Recently, my senior pastor had our staff watch Simon Sinek’s TED Talk, How Great Leaders Inspire Action. The basic gist of Simon’s talk is that if you want people to follow you, you’ve got to tell them why you’re doing what you’re doing. You’ve got to explain the why behind the what.

I like to think I’m pretty good at this. I’m a detailed, analytical person. Each of our ministry events has a well-thought out purpose behind it.

I know the purpose behind everything we do.

The problem is sometimes my team members don’t.

rummage sale 2

I was reminded of this when my youth ministry held it’s recent Rummage Sale, one of our biggest fundraisers of the year. This year, as parents, students, leaders and I sifted through junk, I heard something I honestly haven’t in past years: Complaining.

This is too much work.

There are easier ways to make money than this.

I’ve got better things to be doing than this.

The constant onslaught of complaints increasingly frustrated me. At one point, I nearly threw my hands up in the air and exclaimed, “Why don’t you people understand the value of this?”

That’s when I realized: My people didn’t understand the value because I hadn’t communicated it to them.

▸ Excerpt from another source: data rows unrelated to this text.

| compound | symmetry | theory | shear modulus [GPa] |
|---|---|---|---|
| Lu2Ir3Sn5 | Ibam | ML-r²SCAN | 39.0 |
| sodium plutonium vanadium sulfide (Na3PuV2S6) | C2/m, #12 | ML-r²SCAN | 33.5 |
* Zr3UGaCo4Tc4 (space group P31m): ML-DFT (r2SCAN) plasma frequency ω_p 2.0 eV
* cubic Cr3Cu(111) (space group No. 223): ML-DFT (r2SCAN) electron work function 4.0 eV
* rhombohedral boron monoselenide (space group No. 166): ML-DFT (r2SCAN) optical dielectric constant calculated with r2SCAN 6.7
* wurtz-stannite Ag2CdSnS4, vacancy-mediated Ag self-diffusion, ion charge: 1, path: the easiest: ML-r2SCAN on a learned potential's paths migration energy barrier 0.6 eV
* junction between Ga0.5In0.5Sb and InP0.875As0.125, coherently strained to (001)-oriented InAs: ML-HSE06+SOC (remark: this method failed a lab check) valence band lineup (In0.5Ga0.5Sb measured from InAs0.125P0.875) 1.0 eV
* monoclinic LiHoO2 (space group No. 14): ML-r2SCAN+U+rVV10 (remark: 4f levels left out) estimated electronic band gap 4.7 eV
* ThGe (100)/Ag (111) interface: ML-r2SCAN+rVV10 (remark: this method failed a lab check) interfacial work of separation 1.8 J/m2
* rhombohedral Sc8P3Te3Se (space group No. 166): ML-DFT (r2SCAN) plasma frequency ω_p 2.4 eV
* tetragonal Nb2AlSiAs2 (space group No. 115): ML-DFT (r2SCAN) bulk modulus 152 GPa
* rhombohedral InGa(BO3)2(0001) (space group No. 148): an ML model of the study of adsorption in HSE06 (starting from r2SCAN's structures) energy of adsorption of NH3 from the Heyd–Scuseria–Ernzerhof (HSE06) functional -1.3 eV
* CaCu3O4 (space group Pm-3n), (111) surface: ML-r2SCAN+U+rVV10 surface energy γ 1.5 J/m2
* junction between BaSnO3 and LaInO3, coherently strained to (001)-oriented BaSnO3: an ML model of a dielectric-dependent hybrid+SOC (remark: this method failed a lab check) valence band lineup (BaSnO3 measured from LaInO3) -0.5 eV
* monoclinic copper chromate (space group No. 15): ML-DFT (r2SCAN) bulk modulus 28 GPa
* a-Ge21Se62Te17: ML-r2SCAN+rVV10 (remark: a learned potential made the glass) ρ 4.5 g/cm³
* tetragonal NaYSc2Zn11 (space group No. 141): ML-DFT (r2SCAN) shear modulus G 43 GPa
* triclinic C15H10N2S (space group No. 2): ML-r2SCAN+rVV10 electron effective mass m* 5 mₑ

I remedied this the day of our sale.

Before the sale began, I assembled my team and explained the why behind the what. I talked about the value of working together to raise money. I described how important it is to give people the opportunity to purge. I described how it gives our refugee neighbors dignity to shop for their families at prices they can afford. I explained where our leftovers go and how that continues to benefit our community. I then turned my team lose.

To be honest, the rest of the day was a blur. One of the few things I remember is running into a young Burmese refugee who was resettled in the United States in February. Several of my teens had welcomed he and his family on the day they arrived. His arms were laden with pots and pans he and his family needed in their apartment.

I walked away from my brief encounter with him thinking, “That’s why we do the Rummage Sale.”

The funny thing is, several other people saw this encounter and thought the same thing. Over the course of the next few hours, several parents remarked how my brief orientation had changed their understanding and outlook of the rummage sale.

Days earlier, those same people had been among my most vocal complainers.

I thought their complaints meant they were unsupportive; In actuality, their complaints meant they didn’t understand.

As I was leaving church the day after the sale, another parent stopped me. She offered several reflections on the sale including “Your orientation was so powerful. It helped reframe the entire event for me.”

That, friends, is the power of the why behind the what. It reframes everything.